The Livingstone Tanzania Trust recognise that the lack of investment from both the community and the Government has resulted in the schools assets falling into decline resulting in schools being poorly maintained and dangerous.
During consultation with the community, LTT lays down the Terms and Conditions of a partnership with us and this includes:- stakeholder participation; community contributions, establishment of a meals programme, reinforcing the roles of the school development committee, establishment of a community and school funded maintenance programme and establsihing school enterprise and income generating schemes
Tanzania, one of the poorest countries in the world, has a population of just over 54 million, half of which is under 16. Despite being politically stable with impressive economic growth and low rates of inflation poverty is widespread with 28% of the population living below the National Poverty Line. The improved economic growth has not impacted in the rural areas. The country has a large youth labour problem with 800,000 young people a year wanting to join the work force, but the private sector is not vibrant enough to accommodate them.
A recent report from Human Rights Watch suggests that nationally 40+% of the primary school students (aged 14) do not progress on to lower secondary education and are left to live the life of an unskilled labourer and potentially repeat the lives of their parents – In Babati this equate to approximately 500 students a year.

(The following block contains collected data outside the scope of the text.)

Computed values

r2SCAN gives the Σ31 (651)[-111] symmetric tilt grain boundary in bcc Nb (remark: may depend on the cell's size) a shortest Nb–Nb interatomic distance of 2.56 Å.

rev-vdW-DF2 gives Nb7P4 (space group C2/m) a minimum Nb-Nb distance of 2.855 Å and a shortest niobium-phosphorus distance of 2.453 Å.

Calculated properties

r²SCAN+rVV10 gives the reaction PCl3(g) → PCl2* + Cl* (dissociative adsorption; the two halves go to opposite ends of two neighbouring dimers) at whichever two nearby dimer atoms give the lowest path (bare Si and bare Si) on clean Si(001)-2×1 (2.36 nm² cell) a d(P-Si) of the new bond, product of 2.42 Å and a d(Cl-Si) of the new bond, product of 2.08 Å.
r²SCAN+rVV10 gives the reaction PH3(g) → PH2* + H* (dissociative adsorption; PH2 goes to the Si atom and H to the P atom) at the two atoms of one dimer (bare Si and bare P) on 2×1-reconstructed clean Si(001) (2.36 nm² cell) a d(P-Si) of the new bond, product of 2.26 Å and a d(H-P) of the new bond, product of 1.42 Å.
r²SCAN+rVV10 predicts that the reaction PH3(g) → PH2* + H* (dissociative adsorption) at the two atoms of one dimer (bare Si and bare Si) on clean Si(001)-2x1, one subsurface Ge just under the site (2.36 nm² cell) has a d(P-Si) of the new bond, product of 2.27 Å and a d(H-Si) of the new bond, product of 1.49 Å.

At the DFT-r2SCAN level, KRbCdFCl3 [Imm2] (remark: doubtful: the cell and its end members may not have kept one structure) shows an energy relative to the composition-weighted average of Rb2CdFCl3 and K2CdFCl3 in their Immm forms of 0.662 meV/atom.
Calculated properties

According to r2SCAN+rVV10, CuAlS₂(110) (I4̄2d) deposited on ZnS(110) (F4̄3m) has a VBO (CuAlS₂ − ZnS) of 0.95 eV.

Many have seen their parents struggle on their farms and want a different life and are frustrated at their inability to progress. These young people can easily be disenfranchised from community and can easily be corrupted.
The Livingstone Tanzania Trust’s Enterprise Programme seeks to develop basic transferable business skills through engaging Standard 6 primary school students in the activities of a real small scale enterprise which ought to result in a profit that can be used by the school as a contribution to the school maintenance programme.
The Livingstone Tanzania Trust is also in close discussion with the Town Authorities about improving access and quality of youth vocational training
In 2016 the Managhat Primary school generated an income of Tsh 3,224,400 (about £1300) and had costs of Tsh 726,250 (£290) leading to a Net Profit of Tsh 2,398,150 (£1010). Of this £218 was used on School Maintenance and the remaining balance is to be reinvested in the income generating activities. The running costs includes the school electricity bill and so the provision of water throughout the school.